Unique Troubles textbook published for pupils

Thursday, July 05, 2007

Belfast Telegraph
By Lisa Smyth

A textbook on The Troubles designed for Northern Ireland pupils - believed to be the first of its kind - has been published.

Aimed at pupils aged 13 and 14 who are studying at Key Stage Three level, it is hoped the book Troubled Images will be employed by teachers in secondary schools throughout the province from September.

Based around the Linen Hall Library's world-famous Northern Ireland political collection, the textbook aims to challenge pupils to examine the province's bloody history from a variety of perspectives.

Its author, Dr Gordon Gillespie, a lecturer at Queen's University's Institute of Irish Studies, said that, by undertaking the project, he intended to produce a politically neutral resource for pupils which would help them learn about The Troubles.

"From next term, students will have to learn about The Troubles and I think I have produced a textbook that will help them do this while at the same time invite them to consider events and the history of Northern Ireland from a perspective which may be different from their own," he said.

"I spent about a year compiling it. The book starts in 1968 and, although I wasn't originally meant to, I decided to run it onto the formation of the new Executive in May 2007. There was just so much happening at the time that I thought it would be wrong not to include it in the book.

"Even now when I am lecturing students at Queen's, the first thing many of them remember is the Good Friday Agreement, so to the pupils using this textbook, most of the subject matter will be new to them."

The 88-page glossy publication, published by the Linen Hall Library and Colourpoint Educational books, contains dozens of colour photographs of political posters and cartoons. All are taken from the Troubled Images collection from the Linen Hall's political collection, which has toured the world over the last five years.

There are also extracts from the Belfast Telegraph and other daily newspapers in Northern Ireland which covered the many atrocities, political breakthroughs and stalemates which have occurred in the past four decades.

Dr Gillespie explained: "From my own experience as a lecturer, I know that teaching methods have changed. You can't just give an hour long lecture like you used to. You have to use visual aids as well, which is why the images from the library's collection are so useful in the book."

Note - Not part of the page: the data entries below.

Crystal & Symmetry & System & Method & Remark & Result \\
\hline
VZn$_{3}$ on top of ZnO(0001) & - & - & ML-r2SCAN with HSE06 band edges & this method failed a lab check & E$_{c}$ − E$_{F}$ at the interface -0.32 eV \\
rhombohedral AmLiSe$_{2}$ & No. 166 & - & ML-r²SCAN & - & bulk modulus B$_{0}$ 40.1 GPa \\
Ba2PuTiCu4S8 & C2/m & Ba vacancy & ML-HSE & further charges may be stable & trap level E$_{t}$ − E$_{v}$ (0/-) 0.07 eV \\
cubic CaSe & No. 225 & - & ML-r²SCAN & - & average linear thermal expansion coefficient at room temperature 13.5 10⁻⁶/K \\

Machine-learning estimates for known or invented materials (not simulated directly):

Calculations on Al9Nb2Y3 (Immm, #71) with ML-r2SCAN yield a ħω_p of 2.38 eV.
With an ML model of the study of adsorption in HSE06+D4 (starting from r2SCAN+rVV10's structures), we obtain for the (011) surface of Al2Au3Cu (Imma, #74) a HSE06-D4 adsorption energy of CO of -0.61 eV.
With ML-r2SCAN, we obtain for RuTa3 (Immm, #71) a ħω_p of 5.35 eV.
Calculations on Pmn21 Cu2MgSiS4(010) on F-43m CdS(110) with ML-r2SCAN+rVV10 with HSE06 band edges yield a valence band offset (Cu2MgSiS4 relative to CdS) of 0.73 eV.
Calculations on Hf3Ir5Nb2Ni5Zn5 (P2/m, #10) with ML-r2SCAN yield a ħω_p of 2.81 eV.
With an ML model of a learned potential, we obtain for non-crystalline Ga9Ge7Te19S65 (at.%) a density of 3.31 g/cm³.
Calculations on Co3Ir deposited on HfO2 with ML-r2SCAN (remark: a learned potential made the glass) yield a W_sep (unrelaxed) of 2.16 J/m2.
Calculations on a film of B2 NdCd(100) on α-CaF2(110) with ML-r2SCAN+rVV10 with HSE06 band edges (remark: this method failed a lab check; 4f levels left out) yield a ΦBn of 1.45 eV.
Calculations on the (10-11) surface of Sc2RbSe (P63/mmc) with ML-r2SCAN+rVV10 yield a vacuum work function of 2.54 eV.
With ML-r2SCAN, we obtain for Ge3HfO8 (Cmmm, #65) (temperature: 300) a mean κ_lat at room temperature with no phonon–isotope scattering (r2SCAN phonon BTE) of 20.2 W m-1 K-1.
With ML-r2SCAN, we obtain for Va_P[0] in CdPSbSn (Cc, #9) (P-rich) a formation enthalpy of 1.61 eV.
With ML-r2SCAN, we obtain for DyMg2Rh3 (P-3m1, #164) a shear modulus of elasticity of 56 GPa.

Linen Hall Library teamed up with Colourpoint Books, which aims to bring books produced specifically to be used by pupils in Northern Ireland, to create the textbook.

Julie Trouton, education editor at Colourpoint Books, said the company was keen to get involved in the library project because it believed the textbook caters for the educational requirements of Key Stage Three pupils.

"They already had the Trouble Images exhibition CD Rom and they wanted to create a resource which could be used by young people and we believe they have done just that," she said.

"A lot of work went into the textbook and hopefully it will appeal to young people with all the activities and questions included in it."